AIM OF THE EXERCISE:
Using the text on game day tips for athletes, answer these short questions.
(a) What is the title of the book whose science the tips are based on?
(b) For how long has the writer been a sleep researcher?
(c) Which hormone is called "the big one", and what happens to its secretion with shortened sleep?

--- EXCERPT TO READ Enclosed Below ---

Below are my five top tips to help you break through game day mental obstacles and thrive when everything is on the line. These tips are based on science presented in my recent book, Meathead: Unraveling the Athletic Brain and my years of participating in high level competitions. I'm hoping that you'll be able to put these to use and benefit from lessons that I had to learn the hard way during endless hours in the lab and on the field.
1. Load Up On Sleep The Week Of The Competition
Recovery is just as important as training especially for serious athletes with a heavy workout schedule. Most athletes rely on nutrition, deep tissue work, ice baths (or cryotherapy like my teammates and me), and supplements to reset the engine. Then they forget the most important and least expensive component of recovery - sleep. Don't believe me? You're not alone. I've been a sleep researcher for the past decade and I can't tell you how many times athletes, otherwise healthy people and even those well versed in neuroscience say they can get by on less.
Sleep is important not just for alertness but so your body can release important hormones that it normally wouldn't while awake. These hormones, with the big one being growth hormone, promote tissue repair and muscle growth. With shortened sleep, growth hormone secretion is blunted, plain and simple. The need for sleep before a competition is even more important. Not only does your body need to prepare itself for battle and load up on energy reserves that can easily be gained from sleep, but most athletes don't sleep the night before a competition. Even Rich Froning, the four-time fittest man on Earth, has terrible sleep during the Reebok Crossfit Games. However, as the science shows, loading up on sleep right before a big bout of pre-competition "sleep debt" can protect the brain and body from suffering.

--- End of Enclosed EXCERPT TO READ ---
--- COLLECTED DATA Enclosed Below ---

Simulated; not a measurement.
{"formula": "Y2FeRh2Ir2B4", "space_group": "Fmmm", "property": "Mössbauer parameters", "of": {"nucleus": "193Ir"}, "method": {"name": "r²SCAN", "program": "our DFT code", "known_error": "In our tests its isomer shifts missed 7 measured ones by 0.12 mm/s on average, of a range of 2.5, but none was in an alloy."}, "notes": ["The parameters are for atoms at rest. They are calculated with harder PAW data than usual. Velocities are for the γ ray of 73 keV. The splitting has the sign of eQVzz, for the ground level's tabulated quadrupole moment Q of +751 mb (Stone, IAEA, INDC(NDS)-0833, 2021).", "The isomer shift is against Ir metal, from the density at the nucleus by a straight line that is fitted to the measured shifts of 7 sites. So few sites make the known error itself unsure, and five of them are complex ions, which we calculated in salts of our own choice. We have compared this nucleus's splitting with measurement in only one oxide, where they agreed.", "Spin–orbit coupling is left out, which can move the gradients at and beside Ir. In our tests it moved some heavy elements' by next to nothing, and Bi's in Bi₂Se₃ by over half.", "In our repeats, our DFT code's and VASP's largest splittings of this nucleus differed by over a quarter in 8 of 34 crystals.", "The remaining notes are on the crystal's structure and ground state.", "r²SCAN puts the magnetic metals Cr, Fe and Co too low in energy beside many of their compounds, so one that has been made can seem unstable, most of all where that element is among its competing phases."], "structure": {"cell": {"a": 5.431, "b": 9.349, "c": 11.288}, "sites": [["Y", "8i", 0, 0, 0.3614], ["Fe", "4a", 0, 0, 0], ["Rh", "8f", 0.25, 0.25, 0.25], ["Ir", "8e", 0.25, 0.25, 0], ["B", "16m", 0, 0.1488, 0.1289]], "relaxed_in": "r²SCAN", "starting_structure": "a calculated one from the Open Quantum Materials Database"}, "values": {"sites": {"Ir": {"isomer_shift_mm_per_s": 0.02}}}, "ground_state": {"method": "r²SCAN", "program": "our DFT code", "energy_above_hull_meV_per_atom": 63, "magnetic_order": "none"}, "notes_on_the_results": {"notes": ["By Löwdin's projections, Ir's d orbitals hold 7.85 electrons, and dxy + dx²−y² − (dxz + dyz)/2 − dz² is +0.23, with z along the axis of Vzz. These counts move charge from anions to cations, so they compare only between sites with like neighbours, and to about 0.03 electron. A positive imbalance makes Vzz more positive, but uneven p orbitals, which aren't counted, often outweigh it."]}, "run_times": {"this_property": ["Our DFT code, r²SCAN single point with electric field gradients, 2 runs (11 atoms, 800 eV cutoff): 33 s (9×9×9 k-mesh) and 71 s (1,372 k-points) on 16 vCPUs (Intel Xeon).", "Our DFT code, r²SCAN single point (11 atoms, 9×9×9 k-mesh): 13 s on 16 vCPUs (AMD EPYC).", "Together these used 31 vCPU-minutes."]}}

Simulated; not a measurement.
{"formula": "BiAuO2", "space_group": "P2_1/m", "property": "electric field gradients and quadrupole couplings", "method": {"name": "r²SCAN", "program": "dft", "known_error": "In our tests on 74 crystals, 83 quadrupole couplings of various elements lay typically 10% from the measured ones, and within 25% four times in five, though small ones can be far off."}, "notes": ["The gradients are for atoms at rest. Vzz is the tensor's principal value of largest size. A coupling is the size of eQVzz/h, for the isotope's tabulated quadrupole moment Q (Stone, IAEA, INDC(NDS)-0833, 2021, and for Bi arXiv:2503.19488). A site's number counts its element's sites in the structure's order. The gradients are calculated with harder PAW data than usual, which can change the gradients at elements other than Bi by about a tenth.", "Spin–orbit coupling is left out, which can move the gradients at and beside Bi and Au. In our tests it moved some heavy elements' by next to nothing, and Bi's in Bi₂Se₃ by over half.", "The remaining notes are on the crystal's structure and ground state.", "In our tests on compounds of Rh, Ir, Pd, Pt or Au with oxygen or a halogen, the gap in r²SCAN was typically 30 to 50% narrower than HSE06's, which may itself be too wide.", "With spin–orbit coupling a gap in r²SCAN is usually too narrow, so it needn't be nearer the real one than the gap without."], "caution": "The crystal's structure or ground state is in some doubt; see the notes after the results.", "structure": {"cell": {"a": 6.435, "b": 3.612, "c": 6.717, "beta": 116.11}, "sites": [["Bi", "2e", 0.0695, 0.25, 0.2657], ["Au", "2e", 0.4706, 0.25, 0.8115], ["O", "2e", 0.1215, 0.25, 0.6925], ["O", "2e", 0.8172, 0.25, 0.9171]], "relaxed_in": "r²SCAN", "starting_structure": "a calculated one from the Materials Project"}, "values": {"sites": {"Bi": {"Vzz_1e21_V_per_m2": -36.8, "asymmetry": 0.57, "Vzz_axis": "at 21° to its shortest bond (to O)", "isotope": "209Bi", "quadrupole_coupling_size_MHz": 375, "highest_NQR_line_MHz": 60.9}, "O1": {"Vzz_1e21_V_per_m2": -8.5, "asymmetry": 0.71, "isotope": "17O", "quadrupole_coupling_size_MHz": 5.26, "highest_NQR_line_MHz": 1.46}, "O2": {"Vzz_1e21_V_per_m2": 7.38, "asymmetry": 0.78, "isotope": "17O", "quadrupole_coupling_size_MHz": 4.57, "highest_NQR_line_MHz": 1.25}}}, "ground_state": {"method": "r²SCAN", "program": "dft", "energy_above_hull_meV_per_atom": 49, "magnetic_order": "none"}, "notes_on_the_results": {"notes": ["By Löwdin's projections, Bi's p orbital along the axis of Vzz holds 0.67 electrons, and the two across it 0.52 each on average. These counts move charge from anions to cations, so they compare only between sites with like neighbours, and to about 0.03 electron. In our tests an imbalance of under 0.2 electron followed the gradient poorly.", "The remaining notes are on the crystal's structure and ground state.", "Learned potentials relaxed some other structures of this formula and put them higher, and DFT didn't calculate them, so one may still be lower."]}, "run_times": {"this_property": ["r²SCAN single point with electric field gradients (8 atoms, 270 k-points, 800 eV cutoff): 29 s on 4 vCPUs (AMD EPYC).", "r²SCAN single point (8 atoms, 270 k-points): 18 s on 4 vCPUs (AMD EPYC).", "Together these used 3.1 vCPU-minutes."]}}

--- End of Enclosed COLLECTED DATA ---

ANSWER BELOW:
(a) Meathead: Unraveling the Athletic Brain
(b) For the past decade
(c) Growth hormone; its secretion is blunted.